TASK:
What lines of the data below hold the string "group"? Copy each one.

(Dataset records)
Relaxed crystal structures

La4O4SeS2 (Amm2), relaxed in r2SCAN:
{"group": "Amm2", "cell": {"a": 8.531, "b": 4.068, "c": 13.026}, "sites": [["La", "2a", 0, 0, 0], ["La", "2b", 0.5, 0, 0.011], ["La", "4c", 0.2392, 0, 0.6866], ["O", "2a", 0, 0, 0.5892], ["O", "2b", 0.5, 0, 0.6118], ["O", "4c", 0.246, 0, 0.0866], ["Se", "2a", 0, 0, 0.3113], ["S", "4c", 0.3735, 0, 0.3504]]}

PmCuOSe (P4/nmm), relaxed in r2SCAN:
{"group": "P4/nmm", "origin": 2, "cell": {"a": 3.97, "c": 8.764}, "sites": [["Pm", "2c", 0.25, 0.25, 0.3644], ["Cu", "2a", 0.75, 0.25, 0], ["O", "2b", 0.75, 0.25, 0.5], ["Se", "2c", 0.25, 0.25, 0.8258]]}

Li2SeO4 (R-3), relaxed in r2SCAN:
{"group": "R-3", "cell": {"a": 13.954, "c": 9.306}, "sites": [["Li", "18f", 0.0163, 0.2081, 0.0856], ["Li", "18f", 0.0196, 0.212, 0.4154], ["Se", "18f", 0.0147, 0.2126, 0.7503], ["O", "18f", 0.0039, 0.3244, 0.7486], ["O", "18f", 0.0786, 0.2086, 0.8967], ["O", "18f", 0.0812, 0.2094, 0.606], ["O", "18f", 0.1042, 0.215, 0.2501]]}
...
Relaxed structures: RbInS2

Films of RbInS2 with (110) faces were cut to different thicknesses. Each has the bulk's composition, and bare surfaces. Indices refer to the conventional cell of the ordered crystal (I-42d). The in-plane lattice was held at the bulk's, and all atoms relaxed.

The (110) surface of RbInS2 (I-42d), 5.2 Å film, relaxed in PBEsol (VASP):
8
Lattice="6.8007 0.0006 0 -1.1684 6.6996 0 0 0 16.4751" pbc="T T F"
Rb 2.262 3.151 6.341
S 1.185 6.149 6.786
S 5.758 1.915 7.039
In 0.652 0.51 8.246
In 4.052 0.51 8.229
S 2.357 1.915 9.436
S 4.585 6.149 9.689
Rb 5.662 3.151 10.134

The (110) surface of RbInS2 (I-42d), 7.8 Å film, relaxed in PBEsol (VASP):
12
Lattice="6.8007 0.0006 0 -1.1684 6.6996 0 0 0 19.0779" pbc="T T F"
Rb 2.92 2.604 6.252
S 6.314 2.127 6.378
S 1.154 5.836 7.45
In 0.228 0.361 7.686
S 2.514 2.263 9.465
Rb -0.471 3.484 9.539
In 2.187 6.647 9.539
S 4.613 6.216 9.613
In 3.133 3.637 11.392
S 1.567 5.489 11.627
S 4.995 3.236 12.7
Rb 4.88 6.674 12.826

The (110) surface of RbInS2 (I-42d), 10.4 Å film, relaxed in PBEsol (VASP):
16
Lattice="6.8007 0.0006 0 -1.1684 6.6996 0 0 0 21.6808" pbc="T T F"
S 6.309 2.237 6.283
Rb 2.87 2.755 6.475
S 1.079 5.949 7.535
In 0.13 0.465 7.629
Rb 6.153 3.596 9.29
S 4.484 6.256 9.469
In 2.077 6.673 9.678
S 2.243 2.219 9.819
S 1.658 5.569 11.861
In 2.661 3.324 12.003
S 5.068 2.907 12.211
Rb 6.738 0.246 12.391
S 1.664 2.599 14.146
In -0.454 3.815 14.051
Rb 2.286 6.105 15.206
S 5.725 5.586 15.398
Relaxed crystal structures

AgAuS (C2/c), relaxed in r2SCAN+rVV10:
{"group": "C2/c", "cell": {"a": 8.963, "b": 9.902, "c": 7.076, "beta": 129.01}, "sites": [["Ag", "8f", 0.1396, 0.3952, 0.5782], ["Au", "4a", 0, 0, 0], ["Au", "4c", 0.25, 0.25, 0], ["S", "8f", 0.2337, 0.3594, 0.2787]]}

WRITTEN SOLUTION:
{"group": "Amm2", "cell": {"a": 8.531, "b": 4.068, "c": 13.026}, "sites": [["La", "2a", 0, 0, 0], ["La", "2b", 0.5, 0, 0.011], ["La", "4c", 0.2392, 0, 0.6866], ["O", "2a", 0, 0, 0.5892], ["O", "2b", 0.5, 0, 0.6118], ["O", "4c", 0.246, 0, 0.0866], ["Se", "2a", 0, 0, 0.3113], ["S", "4c", 0.3735, 0, 0.3504]]}
{"group": "P4/nmm", "origin": 2, "cell": {"a": 3.97, "c": 8.764}, "sites": [["Pm", "2c", 0.25, 0.25, 0.3644], ["Cu", "2a", 0.75, 0.25, 0], ["O", "2b", 0.75, 0.25, 0.5], ["Se", "2c", 0.25, 0.25, 0.8258]]}
{"group": "R-3", "cell": {"a": 13.954, "c": 9.306}, "sites": [["Li", "18f", 0.0163, 0.2081, 0.0856], ["Li", "18f", 0.0196, 0.212, 0.4154], ["Se", "18f", 0.0147, 0.2126, 0.7503], ["O", "18f", 0.0039, 0.3244, 0.7486], ["O", "18f", 0.0786, 0.2086, 0.8967], ["O", "18f", 0.0812, 0.2094, 0.606], ["O", "18f", 0.1042, 0.215, 0.2501]]}
{"group": "C2/c", "cell": {"a": 8.963, "b": 9.902, "c": 7.076, "beta": 129.01}, "sites": [["Ag", "8f", 0.1396, 0.3952, 0.5782], ["Au", "4a", 0, 0, 0], ["Au", "4c", 0.25, 0.25, 0], ["S", "8f", 0.2337, 0.3594, 0.2787]]}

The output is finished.